January 23rd, 2008 Jerry No comments

The Fed expects banks to reduce the interest they charge their customers.

Q: Why did the Federal Reserve lower interest rates?A: The federal funds rate is the interest that banks charge one another for overnight loans. When the Fed raises its target for that rate — the rate itself is actually set each day by the open market — it tends to slow the economy, because everyone’s money costs more to borrow. When the Fed lowers its target rate, it has the opposite effect. So by cutting the cost of the money banks borrow from each other, the Fed expects the banks to reduce the interest they charge their customers, who in turn can spend or invest the savings, which should stimulate the economy.Q: Will the rate cut lower the cost of a mortgage?

The interest on fixed-rate mortgages is tied to long-term financial instruments, and the federal funds rate is applied to overnight loans between banks — about as short-term as you can get. So Tuesday’s drop in the fed funds rate is unlikely to affect those kind of mortgages anytime soon. But adjustable-rate mortgages are generally tied to shorter-term interest rates, such as the one-year Treasury bill. So if you’re currently making payments on an adjustable-rate loan and it’s coming up for its periodic adjustment, or “reset,” the rate should fall and your monthly payments should shrink.Q: Will credit-card interest rates fall?A: Although the interest consumers pay on credit-card balances and most other revolving debt isn’t tied directly to the federal funds rate, there is an indirect effect when that key rate changes. So credit-card balances, auto loans and other unsecured loan rates could fall somewhat. Credit cards with variable interest rates are tied to banks’ “prime rate” — what they charge their best commercial-loan customers — and that rate generally moves in tandem with the Fed’s target for the federal funds rate. So if you’re using such a card, the annual percentage rate you pay on any balance is likely to shrink. But remember: Your credit score remains a significant factor in determining your card’s APR, so the extent to which a cardholder might benefit from the Fed’s action will vary from person to person.

Q: Are home-equity lines of credit and home-equity loans likely to cost me less?

A: The rates on home-equity lines of credit are tied to banks’ prime rate, so they have already been falling in tandem with the prime since the Fed began cutting the fed funds rate last summer — and will continue to fall thanks to Tuesday’s rate cut. Home-equity loans — those with fixed repayment schedules — have fixed interest rates, so your monthly loan payments will remain unchanged if you have one. But the rates banks are offering on new home-equity loans may fall now, so you could consider refinancing and locking in smaller monthly payments.

Q: How will rates on savings accounts, money markets and certificates of deposit be affected?

A: Banks pay as little as possible for borrowed money. When the federal funds rates falls, the cost of their inter-bank loans drops, so your bank may reduce the interest it pays you to borrow the money in your savings account or in that CD you’re about to buy. That hasn’t happened much since the Fed began cutting rates last summer because banks have continued to compete with each other for deposits, but conditions could change. The rates for money-market accounts are tied to the Fed’s rates, so you can expect them to fall within the next 35 days or so.

USING THE INFORMATION:
A. Does the text on the Fed's rate cut agree with each statement below? Give yes or no for each, and quote the words that decide it.
(i) The federal funds rate applies to loans that banks make to one another overnight.
(ii) Monthly payments on existing home-equity loans will go down.
(iii) A cardholder's credit score still matters a great deal in setting the card's APR.
B. Using the text on the Fed's rate cut, give a short reply to each item.
(i) What example of a shorter-term interest rate is given for adjustable-rate mortgages?
(ii) To which rate are home-equity lines of credit tied?
(iii) Within about how many days can money-market account rates be expected to fall?

GIVEN RECORDS:

Estimates, from a fitted model

For each compound: ML-estimated E_g [electron volts]; ML-estimated formation energy [eV/atom]; ML-estimated bulk modulus K [gigapascals]
LiLa$_{2}$Sb$_{0.8}$Ta$_{0.2}$O$_{6}$ [P2$_{1}$/c]: 4.18 -3.0 107
Li$_{2}$ZnGeTe$_{4}$: 1.00 -0.59 29.2
Rb$_{2}$Zr$_{0.93}$Hf$_{0.07}$Cl$_{4}$Br$_{2}$ [Fm$\bar{3}$m]: 3.78 -2.1 13.9
P$_{0.94}$Si$_{0.06}$: 1.44 -0.06 28.1
K$_{0.22}$Na$_{0.78}$SnP: 1.02 -0.40 34.3
Sn$_{0.7}$Co$_{0.3}$O$_{2}$: 2.03 -1.7 189
In$_{0.85}$Bi$_{0.15}$HO$_{2}$: 3.41 -1.5 104
CsIn$_{5}$S$_{6}$: 2.27 -0.8 28.5
Y₀.₉₇La₀.₀₃SeBO₂: 3.40 -2.7 49.8
Lu$_{2}$Ti$_{2}$S$_{2}$O$_{5}$: 1.82 -3.1 130
ClI3O4Y4: 4.78 -3.1 37.9
Pb0.95Sr0.05S: 0.56 -0.58 53
CsCa$_{0.99}$Tm$_{0.01}$Br$_{3}$ [Pm$\bar{3}$m]: 6.74 -2.3 19.0
TiSeO$_{0.7}$S$_{0.3}$ [P$\bar{3}$m1]: 0.40 -1.9 48.7
Mg$_{3}$(B$_{25}$N$_{4}$)$_{2}$: 2.76 -0.42 204
AsLiS₃Sr [P2₁/c]: 2.56 -1.3 35.4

At the ML-r²SCAN+U level, KCa2Fe23S2O41 (C2/m) shows a hole effective mass of 6 m_e.

According to ML-r²SCAN, triclinic SrCeCN2Br2 (P1, #1) has a hole effective mass of 26 m_e.

According to ML-r²SCAN+rVV10, monoclinic Ga2CuLiS2Se2 (C2, #5) has a hole effective mass of 1.1 m_e.

According to ML-r²SCAN+U, trigonal UTlBiCl6 (P-31c, #163) has a hole effective mass of 16 m_e.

* BaAc₂O₄(001) surface (Pnma, #62): ML-r2SCAN predicted forbidden gap width at the crystal surface 3.0 eV
* ZnGaOF₃ (Pmn2₁, #31): ML-HSE06 predicted band gap including spin-orbit coupling 4.8 eV
* Cr₃ClI₃ (P1̄, #2): ML-r2SCAN shifted to the HSE06 gap ideal solar cell efficiency η (thickness L = 0.5 μm, direct absorption) 18 %
* CaMg₉Al₃Pt₃Au₃ (Fmm2, #42): ML-r2SCAN imaginary dielectric function ε_2(633 nm) 15
* Ba₄Al₆O₁₂Se (Pnnm, #58): ML-r2SCAN shifted to the HSE06 gap Abbe number V_d 30
* BaCa2WN4 (Pbca): ML-r2SCAN + SOC valence-band spin-splitting constant 0.000 eV Å
* RbCoN₂ (Cmce, #64): ML-r2SCAN N(E_F) 0.18 per eV per atom
* Co₁₀Cu₇Pt₇ (Cm, #8): ML-r2SCAN formation energy with SOC -0.1 eV per atom
* Fe₄NiPt₂Rh₆ (P4̄m2, #115): ML-r2SCAN interband imaginary permittivity ε″ at 1.25 eV 45
* K₃AlAs₂ (P4̄m2, #115): ML-r2SCAN+rVV10 and r2SCAN h⁺ polaron binding energy 52 meV
* Zr₂H₇N₉ (P4/n, #85): ML-HSE06 refractive index 2.0
* Ti-terminated CaTiO₃(010)/Os(0001) interface: ML-r2SCAN+rVV10 (remark: this method failed a lab check) equilibrium contact angle 121 degrees
* Ru₂GeO₄ (Pnma, #62): ML-r2SCAN+U and HSE06 refractive index 2.4
* Y₄Te₂SeS₄ (C2/m, #12): ML-r2SCAN+rVV10 vibrational free energy at 100 K 26 meV atom⁻¹
* ScHf₁₂Al₃ (P4/mmm, #123): ML-r2SCAN interband imaginary permittivity ε″ at 1.5 eV 32
* C₁₁H₁₄VCl₄NGaS (P1̄, #2): ML-r2SCAN+rVV10 mass density 1.8 g/cc
* Ca₂Zn₃In (Cm, #8): ML-r2SCAN root-mean-square Fermi velocity 6.1 ×10⁵ m/s
* Y3Sn2Ge2 (C2/m): ML-r2SCAN interband imaginary permittivity ε″ at 2 eV 19
* La5NiIn2 (Pbam): ML-r2SCAN Poisson's ratio ν 0.34
* NASICON Ti₂(PO₄)₃: ML-r2SCAN longitudinal speed of sound 7.6 km/s
* Cd₀.₇₅Mg₀.₂₅S₀.₉₃₇₅Te₀.₀₆₂₅/ZnTe₀.₁₈₇₅Se₀.₈₁₂₅ interface, (001) orientation, at the in-plane lattice constant of InP: ML-HSE06 + SOC predicted band gap E_g of ZnSe₀.₈₁₂₅Te₀.₁₈₇₅ 1.8 eV
* La2Ir2ZnAs (P-6m2): ML-r2SCAN T_D 197 K
* K(110)/CsF(100) Schottky contact: ML-r2SCAN+rVV10 with HSE06 band edges (remark: this method failed a lab check) E_F − E_v at the interface 6.5 eV
* SrTa₂Sn₂O₆ (P4/mmm, #123): ML-r2SCAN minimum plasma energy ħω_p 0.9 eV
* AcBiOSe₂ (P4/nmm, #129): ML-r2SCAN hole effective mass along [001] 16 m₀
* MnCo₄Ga₃ (Pmmm, #47): ML-r2SCAN width of the energy range where the principal components of Re ε differ in sign 0.00 eV
* Tm₁₃Cr₂ (P1̄, #2): ML-r2SCAN atomization energy per atom with SOC 4.1 eV per atom
* Hf₂NbNi₇P₂N (Pmmm, #47): ML-r2SCAN vibrational free energy at 50 K 42 meV atom⁻¹
* CsLi₂ScO₃ (Ama2, #40): ML-r2SCAN+U Poisson's ratio ν 0.29
* LiCa₃Ir₂O₉ (P6₃/mmc, #194): ML-r2SCAN transverse speed of sound 2.6 km/s
* Y₂Si₂Te₇ (Pnma, #62): ML-HSE06 electronic contribution to the polarizability 62 Å³ per formula unit
* Hg₅Ni (C2/m, #12): ML-r2SCAN elastic modulus c11 67 GPa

RESPONSES BY TASK:
A.
(i) Yes: "The federal funds rate is the interest that banks charge one another for overnight loans."
(ii) No: "your monthly loan payments will remain unchanged if you have one"
(iii) Yes: "Your credit score remains a significant factor in determining your card’s APR"

B.
(i) The one-year Treasury bill
(ii) Banks' prime rate
(iii) 35 days